What you have to do: From the entries that follow, copy exactly the lines beginning at the line holding "Ba2Sr2O3 (Cmm2), relaxed in N12" and continuing through the line holding "0.0013 -10.7796 7.6691".

Stored data entries
Relaxed surfaces of GeAs (C2/m)

Miller indices refer to the conventional cell with roughly a = 19.4 Å, b = 3.8 Å, c = 14.3 Å, beta = 125.9°. A slab's termination, or an adsorbate's site, needn't be the most stable one. Unless it was free, the lattice is the bulk crystal's, which may come from another functional.

A (100) slab (16 As and 16 Ge atoms), relaxed in r2SCAN:
32
Lattice="3.7708 0 0 0 14.3076 0 0 0 26.5124" pbc="T T F"
As 0 11.997 6.928
As 1.885 8.754 7.03
As 1.885 1.131 7.556
As 0 5.241 7.58
Ge 0 9.862 8.146
Ge 1.885 13.056 8.067
Ge 1.885 6.653 8.272
Ge 0 1.54 9.084
Ge 0 3.913 9.683
Ge 1.885 13.106 10.502
Ge 0 9.913 10.619
Ge 1.885 6.696 10.701
As 0 0.214 11.19
As 1.885 4.313 11.216
As 0 7.769 11.823
As 1.885 11.009 11.751
As 1.885 6.211 14.689
As 0 2.971 14.761
As 0 9.667 15.297
As 1.885 13.766 15.322
Ge 0 7.284 15.811
Ge 1.885 4.067 15.893
Ge 0 0.874 16.011
Ge 1.885 10.067 16.829
Ge 1.885 12.44 17.429
Ge 0 7.327 18.241
Ge 0 0.924 18.445
Ge 1.885 4.118 18.366
As 1.885 8.739 18.932
As 0 12.849 18.956
As 0 5.226 19.482
As 1.885 1.983 19.584

Relaxed structures: PdNi3Ge2Si2

In PdNi3Ge2Si2, a fraction x of the Pd atoms was replaced by Co. Every composition used one cell of 16 atoms with 2 of these sites, and the atoms and the lattice relaxed.

PdNi3Ge2Si2 (Pm), relaxed in PBE (VASP):
{"group": "Pm", "cell": {"a": 5.435, "b": 3.429, "c": 5.889, "beta": 90.5}, "sites": [["Ge", "1a", 0.6918, 0, 0.0929], ["Ge", "1b", 0.8309, 0.5, 0.574], ["Ni", "1a", 0.0137, 0, 0.8174], ["Ni", "1b", 0.0037, 0.5, 0.1909], ["Ni", "1b", 0.4816, 0.5, 0.3045], ["Pd", "1a", 0.4931, 0, 0.6881], ["Si", "1a", 0.1816, 0, 0.4029], ["Si", "1b", 0.3035, 0.5, 0.9293]]}

CoNi3Ge2Si2 (Pm), relaxed in PBE (VASP):
{"group": "Pm", "cell": {"a": 5.366, "b": 3.287, "c": 5.819, "beta": 90.08}, "sites": [["Co", "1a", 0.4938, 0, 0.3085], ["Ge", "1a", 0.6843, 0, 0.9256], ["Ge", "1b", 0.8055, 0.5, 0.4197], ["Ni", "1a", 0.0184, 0, 0.1885], ["Ni", "1b", 0.0089, 0.5, 0.8087], ["Ni", "1b", 0.4812, 0.5, 0.6901], ["Si", "1a", 0.1887, 0, 0.5752], ["Si", "1b", 0.3191, 0.5, 0.0837]]}
Relaxed surfaces of FeAgPd6 (Fm-3m)

Miller indices refer to the conventional cell with roughly a = 7.8 Å. A slab's termination, or an adsorbate's site, needn't be the most stable one. Unless it was free, the lattice is the bulk crystal's, which may come from another functional.

A (111) slab (3 Ag, 3 Fe and 18 Pd atoms, net moment 15.4 μB), relaxed in r2SCAN with the first 8 atoms held:
24
Lattice="5.5269 0 0 -2.7634 4.7864 0 0 0 25.6817" pbc="T T F"
Pd 0 1.595 11.713
Ag 2.763 1.595 11.713
Pd -1.382 3.989 11.713
Pd 1.382 3.989 11.713
Pd 1.382 0.798 13.969
Pd 4.145 0.798 13.969
Fe 0 3.191 13.969
Pd 2.763 3.191 13.969
Ag 0 3.191 7.074
Pd 1.359 0.785 7.267
Pd 4.168 0.785 7.267
Pd 2.763 3.217 7.267
Fe 0 0 9.432
Pd -1.372 2.399 9.454
Pd 1.372 2.399 9.454
Pd 0 4.775 9.454
Pd -1.373 2.398 16.226
Pd 1.373 2.398 16.226
Pd 0 4.776 16.226
Ag 0 0 16.258
Fe 2.763 1.595 18.265
Pd 0 1.603 18.518
Pd -1.376 3.985 18.518
Pd 1.376 3.985 18.518

A (100) slab (3 Ag, 3 Fe and 18 Pd atoms, net moment 15.4 μB), relaxed in r2SCAN with the first 8 atoms held:
24
Lattice="5.5269 0 0 0 5.5269 0 0 0 24.1702" pbc="T T F"
Pd 1.382 1.382 11.108
Pd 4.145 1.382 11.108
Pd 1.382 4.145 11.108
Pd 4.145 4.145 11.108
Ag 0 0 13.062
Pd 2.763 0 13.062
Pd 0 2.763 13.062
Fe 2.763 2.763 13.062
Pd 1.346 1.346 7.253
Pd 4.181 1.346 7.253
Pd 1.346 4.181 7.253
Pd 4.181 4.181 7.253
Fe 0 0 9.098
Ag 2.763 2.763 9.133
Pd 2.763 0 9.164
Pd 0 2.763 9.164
Pd 1.405 1.405 15.034
Pd 4.121 1.405 15.034
Pd 1.405 4.121 15.034
Pd 4.121 4.121 15.034
Fe 0 0 16.651
Pd 2.763 0 16.965
Pd 0 2.763 16.965
Ag 2.763 2.763 17.143

A (110) slab (4 Ag, 4 Fe and 24 Pd atoms, net moment 21.1 μB), relaxed in r2SCAN with the first 16 atoms held:
32
Lattice="5.5269 0 0 0 7.8162 0 0 0 24.072" pbc="T T F"
Pd 1.382 1.954 9.963
Pd 4.145 1.954 9.963
Pd 1.382 5.862 9.963
Pd 4.145 5.862 9.963
Pd 0 0 11.345
Ag 2.763 0 11.345
Pd 0 3.908 11.345
Fe 2.763 3.908 11.345
Pd 1.382 1.954 12.727
Pd 4.145 1.954 12.727
Pd 1.382 5.862 12.727
Pd 4.145 5.862 12.727
Fe 0 0 14.109
Pd 2.763 0 14.109
Ag 0 3.908 14.109
Pd 2.763 3.908 14.109
Pd 1.353 1.766 7.277
Pd 4.174 1.766 7.277
Pd 1.353 6.051 7.277
Pd 4.174 6.051 7.277
Ag 0 3.908 8.411
Fe 0 0 8.591
Pd 2.763 0 8.634
Pd 2.763 3.908 8.569
Pd 1.396 1.989 15.569
Pd 4.131 1.989 15.569
Pd 1.396 5.827 15.569
Pd 4.131 5.827 15.569
Pd 0 0 16.65
Fe 2.763 3.908 16.577
Ag 2.763 0 16.947
Pd 0 3.908 16.891

A (331) slab (6 Ag, 6 Fe and 36 Pd atoms, net moment 31.6 μB), relaxed in r2SCAN with the first 16 atoms held:
48
Lattice="5.5269 0 0 2.7634 12.0455 0 0 0 24.2624" pbc="T T F"
Fe 2.763 4.438 10.786
Pd 5.527 4.438 10.786
Pd 4.145 10.461 10.786
Pd 6.909 10.461 10.786
Ag 2.763 0.634 11.683
Pd 5.527 0.634 11.683
Pd 4.145 6.657 11.683
Pd 6.909 6.657 11.683
Pd 1.382 2.853 12.579
Pd 4.145 2.853 12.579
Pd 2.763 8.876 12.579
Fe 5.527 8.876 12.579
Pd 2.763 5.072 13.476
Ag 5.527 5.072 13.476
Pd 4.145 11.095 13.476
Pd 6.909 11.095 13.476
Pd 2.763 7.639 7.225
Pd 1.35 1.431 7.353
Pd 4.177 1.431 7.353
Fe 5.527 7.705 7.541
Ag 5.527 3.808 7.933
Pd 4.14 9.873 8.033
Pd 6.914 9.873 8.033
Pd 2.763 3.802 8.189
Pd 4.156 6.006 8.922
Pd 6.898 6.006 8.922
Fe 2.763 12.039 9.039
Pd 5.527 11.974 9
Pd 1.373 2.231 9.897
Pd 4.154 2.231 9.897
Ag 2.763 8.245 9.861
Pd 5.527 8.263 9.92
Pd 4.159 7.326 14.347
Pd 6.895 7.326 14.347
Fe 5.527 1.238 14.375
Pd 2.763 1.314 14.392
Pd 1.411 3.548 15.323
Pd 4.116 3.548 15.323
Pd 5.527 9.522 15.282
Ag 2.763 9.528 15.403
Fe 2.763 5.775 15.96
Pd 4.141 11.78 16.119
Pd 6.913 11.78 16.119
Pd 5.527 5.631 16.194
Pd 5.527 1.905 16.865
Pd 4.124 7.721 16.997
Pd 6.929 7.721 16.997
Ag 2.763 1.94 17.138
Relaxed structures: Bi2Sb2Se3Te3

Sheets with different numbers of (001) layers were taken from layered Bi2Sb2Se3Te3, stacked as in the bulk. Indices refer to the conventional cell of the ordered crystal (Pm). Each sheet stands free in vacuum, and its atoms and in-plane lattice relaxed.

A sheet of Bi2Sb2Se3Te3 (Pm), 1 layer, relaxed in PBE+D3(BJ) (GPAW):
10
Lattice="4.17 0 0 0 7.2315 0 0 0 20.391" pbc="T T F"
Se 2.085 1.076 6.495
Se 0 4.922 6.663
Bi 0 2.351 8.021
Sb 2.085 6.089 8.136
Se 0 0.018 10.031
Te 2.085 3.598 10.058
Sb 2.085 1.145 11.917
Bi 0 4.895 12.084
Te 0 2.327 13.683
Te 2.085 6.121 13.899

A sheet of Bi2Sb2Se3Te3 (Pm), 2 layers, relaxed in PBE+D3(BJ) (GPAW):
20
Lattice="4.1832 0 0 0 7.2466 0 0 0 30.1943" pbc="T T F"
Se 2.092 1.045 6.52
Se 0 4.904 6.689
Bi 0 2.322 8.045
Sb 2.092 6.073 8.149
Se 0 7.237 10.04
Te 2.092 3.574 10.074
Sb 2.092 1.121 11.915
Bi 0 4.874 12.104
Te 0 2.3 13.68
Te 2.092 6.1 13.918
Se 2.092 3.481 16.277
Se 0 0.059 16.468
Bi 0 4.737 17.825
Sb 2.092 1.243 17.945
Se 0 2.398 19.818
Te 2.092 5.994 19.841
Sb 2.092 3.536 21.706
Bi 0 0.049 21.863
Te 0 4.719 23.458
Te 2.092 1.272 23.674
Relaxed structures: Ba4O3

In Ba4O3, a fraction x of the Ba atoms was replaced by Sr. Every composition used one cell of 7 atoms with 4 of these sites, and the atoms and the lattice relaxed.

Ba4O3 (P-43m), relaxed in PBEsol (VASP):
{"group": "P-43m", "cell": {"a": 5.984}, "sites": [["Ba", "4e", 0.2677, 0.2677, 0.2677], ["O", "3c", 0, 0.5, 0.5]]}

Ba4O3 (P-43m), relaxed in N12 (VASP):
{"group": "P-43m", "cell": {"a": 6.014}, "sites": [["Ba", "4e", 0.2686, 0.2686, 0.2686], ["O", "3c", 0, 0.5, 0.5]]}

Ba4O3 (P-43m), relaxed in AM05 (SIESTA):
{"group": "P-43m", "cell": {"a": 5.987}, "sites": [["Ba", "4e", 0.2644, 0.2644, 0.2644], ["O", "3c", 0, 0.5, 0.5]]}

Ba3SrO3 (R3m), relaxed in PBEsol (VASP):
{"group": "R3m", "cell": {"a": 8.319, "c": 10.294}, "sites": [["Ba", "9b", 0.0206, 0.5103, 0.244], ["O", "9b", 0.0096, 0.5048, 0.9991], ["Sr", "3a", 0, 0, 0.2708]]}

Ba3SrO3 (R3m), relaxed in N12 (VASP):
{"group": "R3m", "cell": {"a": 8.347, "c": 10.346}, "sites": [["Ba", "9b", 0.0216, 0.5108, 0.2436], ["O", "9b", 0.0103, 0.5052, 0.9992], ["Sr", "3a", 0, 0, 0.2714]]}

Ba2Sr2O3 (Cmm2), relaxed in PBEsol (VASP) (doubtful: two programs disagree under PBEsol):
{"group": "Cmm2", "cell": {"a": 8.181, "b": 8.306, "c": 5.811}, "sites": [["Ba", "4d", 0.2366, 0.5, 0.7352], ["O", "2b", 0, 0.5, 0.017], ["O", "4c", 0.25, 0.25, 0.4886], ["Sr", "4e", 0, 0.269, 0.2677]]}

Ba2Sr2O3 (Cmm2), relaxed in N12 (VASP):
{"group": "Cmm2", "cell": {"a": 8.189, "b": 8.338, "c": 5.825}, "sites": [["Ba", "4d", 0.236, 0.5, 0.7343], ["O", "2b", 0, 0.5, 0.0189], ["O", "4c", 0.25, 0.25, 0.4883], ["Sr", "4e", 0, 0.2694, 0.2679]]}

Ba2Sr2O3 (Cmm2), relaxed in AM05 (SIESTA):
{"group": "Cmm2", "cell": {"a": 8.18, "b": 8.322, "c": 5.801}, "sites": [["Ba", "4d", 0.2392, 0.5, 0.7379], ["O", "2b", 0, 0.5, 0.0189], ["O", "4c", 0.25, 0.25, 0.4879], ["Sr", "4e", 0, 0.2661, 0.2648]]}

BaSr3O3 (R3m), relaxed in PBEsol (VASP):
{"group": "R3m", "cell": {"a": 8.15, "c": 9.863}, "sites": [["Ba", "3a", 0, 0, 0.2621], ["O", "9b", 0.1714, 0.3429, 0.3342], ["Sr", "9b", 0.0215, 0.5107, 0.2451]]}

BaSr3O3 (R3m), relaxed in N12 (VASP):
{"group": "R3m", "cell": {"a": 8.167, "c": 9.862}, "sites": [["Ba", "3a", 0, 0, 0.2627], ["O", "9b", 0.1717, 0.3435, 0.334], ["Sr", "9b", 0.022, 0.511, 0.2451]]}

Sr4O3 (P-43m), relaxed in PBEsol (VASP) (doubtful: two programs disagree under PBEsol):
{"group": "P-43m", "cell": {"a": 5.658}, "sites": [["O", "3c", 0, 0.5, 0.5], ["Sr", "4e", 0.2634, 0.2634, 0.2634]]}

Sr4O3 (P-43m), relaxed in N12 (VASP):
{"group": "P-43m", "cell": {"a": 5.658}, "sites": [["O", "3c", 0, 0.5, 0.5], ["Sr", "4e", 0.2638, 0.2638, 0.2638]]}

Sr4O3 (P-43m), relaxed in AM05 (SIESTA):
{"group": "P-43m", "cell": {"a": 5.654}, "sites": [["O", "3c", 0, 0.5, 0.5], ["Sr", "4e", 0.2613, 0.2613, 0.2613]]}

Relaxed point defects in LaMnTi2O6 (Pmn21)

Each is one defect in a periodic cell, named by the atoms that it adds and removes. Nearby atoms may have rearranged, and its site needn't be the most stable one. Unless it was free, the lattice is the bulk crystal's, which may come from another functional.

One O vacancy (La8Mn8O47Ti16, net moment 7.9 μB), relaxed in r2SCAN:
79
Lattice="0 0.0013 -10.7796 7.6691 -5.5175 -5.3892 -15.3383 0.0025 -21.5593" pbc="T T T"
O -6.151 -5.235 -33.974
Ti -9.58 -4.116 -32.357
O -7.682 -4.213 -31.701
O -9.978 -2.892 -30.853
Mn -7.665 -3.891 -29.534
O -11.516 -1.291 -28.993
O -6.157 -5.25 -28.591
O -9.23 -2.63 -28.156
O -3.805 -3.815 -27.198
Ti -5.782 -4.119 -26.924
Mn -11.505 -1.6 -26.824
O -7.708 -4.254 -26.326
O -13.006 -0.232 -25.882
O -9.984 -2.865 -25.487
O -5.504 -2.963 -25.371
O -7.695 -1.569 -24.619
La -3.815 -4.324 -24.319
Mn -7.623 -3.902 -24.184
Ti -9.609 -1.382 -24.242
O -11.515 -1.258 -23.603
O -1.528 -5.283 -23.169
O 1.499 -5.277 -23.174
O -9.283 -2.587 -22.745
O -6.115 -2.583 -22.707
O -3.836 -3.943 -21.971
La -7.699 -1.173 -21.587
Ti -5.748 -4.108 -21.548
Ti -1.93 -4.127 -21.55
Mn -11.492 -1.631 -21.45
O -0.009 -4.214 -20.915
O -12.996 -0.264 -20.52
O -10.004 -0.263 -20.462
O -2.301 -2.877 -20.093
O -5.372 -2.902 -20.049
O -7.682 -1.583 -19.248
Ti -9.61 -1.415 -18.861
Ti -5.752 -1.381 -18.853
La -3.828 -4.288 -18.814
Mn -0.023 -3.894 -18.736
O -3.826 -1.293 -18.238
O 1.512 -5.267 -17.796
O -1.518 -5.233 -17.808
O -6.111 -2.626 -17.355
O -1.546 -2.59 -17.388
O 3.827 -3.987 -16.588
Ti 1.916 -4.117 -16.184
La -7.68 -1.19 -16.196
Ti -1.88 -4.044 -16.103
Mn -3.775 -1.618 -16.058
O 0.009 -4.214 -15.509
O -5.358 -0.299 -15.099
O -10.015 -0.242 -15.09
O 2.324 -2.841 -14.739
O -0.016 -1.552 -13.887
La 3.816 -4.319 -13.521
Ti -5.76 -1.41 -13.466
Ti -1.924 -1.419 -13.527
Mn -0.196 -3.861 -13.429
O -3.821 -1.36 -12.869
O 6.173 -5.211 -12.446
O -1.548 -2.672 -12.05
O 1.567 -2.627 -12.014
O 3.827 -3.996 -11.172
Ti 1.89 -4.131 -10.804
La -0.013 -1.206 -10.847
Mn -3.863 -1.625 -10.679
O -5.353 -0.261 -9.707
O -2.351 -0.268 -9.733
O 2.296 -2.881 -9.321
O 0.002 -1.535 -8.502
La 3.822 -4.361 -8.148
Ti -1.926 -1.383 -8.094
Ti 1.929 -1.404 -8.105
O 6.143 -5.251 -7.036
O 1.529 -2.646 -6.638
La 0.019 -1.165 -5.456
Ti 5.744 -4.133 -5.406
O -2.334 -0.297 -4.345
Ti 1.924 -1.388 -2.701

Relaxed structures: MgZn2N2

In MgZn2N2, every Zn atom was replaced by Cu or Hg. Each began in the structure of MgZn2N2, and the atoms and the lattice relaxed within its symmetry.

MgZn2N2 (P-3m1), relaxed in PW91 (SIESTA):
{"group": "P-3m1", "cell": {"a": 3.352, "c": 5.77}, "sites": [["Mg", "1b", 0, 0, 0.5], ["N", "2d", "1/3", "2/3", 0.2659], ["Zn", "2d", "1/3", "2/3", 0.8502]]}

MgHg2N2 (P-3m1), relaxed in PW91 (SIESTA):
{"group": "P-3m1", "cell": {"a": 3.463, "c": 6.978}, "sites": [["Hg", "2d", "1/3", "2/3", 0.8446], ["Mg", "1b", 0, 0, 0.5], ["N", "2d", "1/3", "2/3", 0.3386]]}
Relaxed structures: H2CdO2

Biaxial strain was applied to H2CdO2 in the (0001) plane. Positive strain is tensile. Indices refer to the conventional cell of the ordered crystal (P-3m1). The atoms and the rest of the lattice relaxed, so that the only stress is the imposed one.

H2CdO2 (P-3m1), relaxed in PBEsol+D3 (SIESTA):
{"group": "P-3m1", "cell": {"a": 3.511, "c": 4.319}, "sites": [["Cd", "1a", 0, 0, 0], ["H", "2d", "1/3", "2/3", 0.4805], ["O", "2d", "1/3", "2/3", 0.2506]]}

H2CdO2 (P-3m1), -1% biaxial strain in the (0001) plane, relaxed in PBE+D3(BJ) (Quantum ESPRESSO):
{"group": "P-3m1", "cell": {"a": 3.506, "c": 4.614}, "sites": [["Cd", "1a", 0, 0, 0], ["H", "2d", "1/3", "2/3", 0.4529], ["O", "2d", "1/3", "2/3", 0.2429]]}

H2CdO2 (P-3m1), -1% biaxial strain in the (0001) plane, relaxed in PBEsol+D3 (SIESTA):
{"group": "P-3m1", "cell": {"a": 3.476, "c": 4.362}, "sites": [["Cd", "1a", 0, 0, 0], ["H", "2d", "1/3", "2/3", 0.48], ["O", "2d", "1/3", "2/3", 0.2524]]}

H2CdO2 (P-3m1), +1% biaxial strain in the (0001) plane, relaxed in PBEsol+D3 (SIESTA):
{"group": "P-3m1", "cell": {"a": 3.546, "c": 4.275}, "sites": [["Cd", "1a", 0, 0, 0], ["H", "2d", "1/3", "2/3", 0.4811], ["O", "2d", "1/3", "2/3", 0.2488]]}

H2CdO2 (P-3m1), +2% biaxial strain in the (0001) plane, relaxed in PBE+D3(BJ) (Quantum ESPRESSO) (doubtful):
{"group": "P-3m1", "cell": {"a": 3.612, "c": 4.497}, "sites": [["Cd", "1a", 0, 0, 0], ["H", "2d", "1/3", "2/3", 0.4533], ["O", "2d", "1/3", "2/3", 0.2378]]}

H2CdO2 (P-3m1), +2% biaxial strain in the (0001) plane, relaxed in PBEsol+D3 (SIESTA):
{"group": "P-3m1", "cell": {"a": 3.582, "c": 4.227}, "sites": [["Cd", "1a", 0, 0, 0], ["H", "2d", "1/3", "2/3", 0.4821], ["O", "2d", "1/3", "2/3", 0.2471]]}

H2CdO2 (P-3m1), +2% biaxial strain in the (0001) plane, other dimensions held, relaxed in PBE+D3(BJ) (Quantum ESPRESSO) (doubtful):
{"group": "P-3m1", "cell": {"a": 3.612, "c": 4.576}, "sites": [["Cd", "1a", 0, 0, 0], ["H", "2d", "1/3", "2/3", 0.4471], ["O", "2d", "1/3", "2/3", 0.2352]]}

H2CdO2 (P-3m1), +2% biaxial strain in the (0001) plane, other dimensions held, relaxed in PBEsol+D3 (SIESTA):
{"group": "P-3m1", "cell": {"a": 3.582, "c": 4.318}, "sites": [["Cd", "1a", 0, 0, 0], ["H", "2d", "1/3", "2/3", 0.4747], ["O", "2d", "1/3", "2/3", 0.2446]]}

Relaxed structures: Sc2S3

In Sc2S3, every Sc atom was replaced by Ga or Y. Each began in the structure of Sc2S3, and the atoms and the lattice relaxed within its symmetry.

Ga2S3 (Fddd), unstable to distortion according to a learned potential, relaxed in r2SCAN:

Written response:
Ba2Sr2O3 (Cmm2), relaxed in N12 (VASP):
{"group": "Cmm2", "cell": {"a": 8.189, "b": 8.338, "c": 5.825}, "sites": [["Ba", "4d", 0.236, 0.5, 0.7343], ["O", "2b", 0, 0.5, 0.0189], ["O", "4c", 0.25, 0.25, 0.4883], ["Sr", "4e", 0, 0.2694, 0.2679]]}

Ba2Sr2O3 (Cmm2), relaxed in AM05 (SIESTA):
{"group": "Cmm2", "cell": {"a": 8.18, "b": 8.322, "c": 5.801}, "sites": [["Ba", "4d", 0.2392, 0.5, 0.7379], ["O", "2b", 0, 0.5, 0.0189], ["O", "4c", 0.25, 0.25, 0.4879], ["Sr", "4e", 0, 0.2661, 0.2648]]}

BaSr3O3 (R3m), relaxed in PBEsol (VASP):
{"group": "R3m", "cell": {"a": 8.15, "c": 9.863}, "sites": [["Ba", "3a", 0, 0, 0.2621], ["O", "9b", 0.1714, 0.3429, 0.3342], ["Sr", "9b", 0.0215, 0.5107, 0.2451]]}

BaSr3O3 (R3m), relaxed in N12 (VASP):
{"group": "R3m", "cell": {"a": 8.167, "c": 9.862}, "sites": [["Ba", "3a", 0, 0, 0.2627], ["O", "9b", 0.1717, 0.3435, 0.334], ["Sr", "9b", 0.022, 0.511, 0.2451]]}

Sr4O3 (P-43m), relaxed in PBEsol (VASP) (doubtful: two programs disagree under PBEsol):
{"group": "P-43m", "cell": {"a": 5.658}, "sites": [["O", "3c", 0, 0.5, 0.5], ["Sr", "4e", 0.2634, 0.2634, 0.2634]]}

Sr4O3 (P-43m), relaxed in N12 (VASP):
{"group": "P-43m", "cell": {"a": 5.658}, "sites": [["O", "3c", 0, 0.5, 0.5], ["Sr", "4e", 0.2638, 0.2638, 0.2638]]}

Sr4O3 (P-43m), relaxed in AM05 (SIESTA):
{"group": "P-43m", "cell": {"a": 5.654}, "sites": [["O", "3c", 0, 0.5, 0.5], ["Sr", "4e", 0.2613, 0.2613, 0.2613]]}

Relaxed point defects in LaMnTi2O6 (Pmn21)

Each is one defect in a periodic cell, named by the atoms that it adds and removes. Nearby atoms may have rearranged, and its site needn't be the most stable one. Unless it was free, the lattice is the bulk crystal's, which may come from another functional.

One O vacancy (La8Mn8O47Ti16, net moment 7.9 μB), relaxed in r2SCAN:
79
Lattice="0 0.0013 -10.7796 7.6691 -5.5175 -5.3892 -15.3383 0.0025 -21.5593" pbc="T T T"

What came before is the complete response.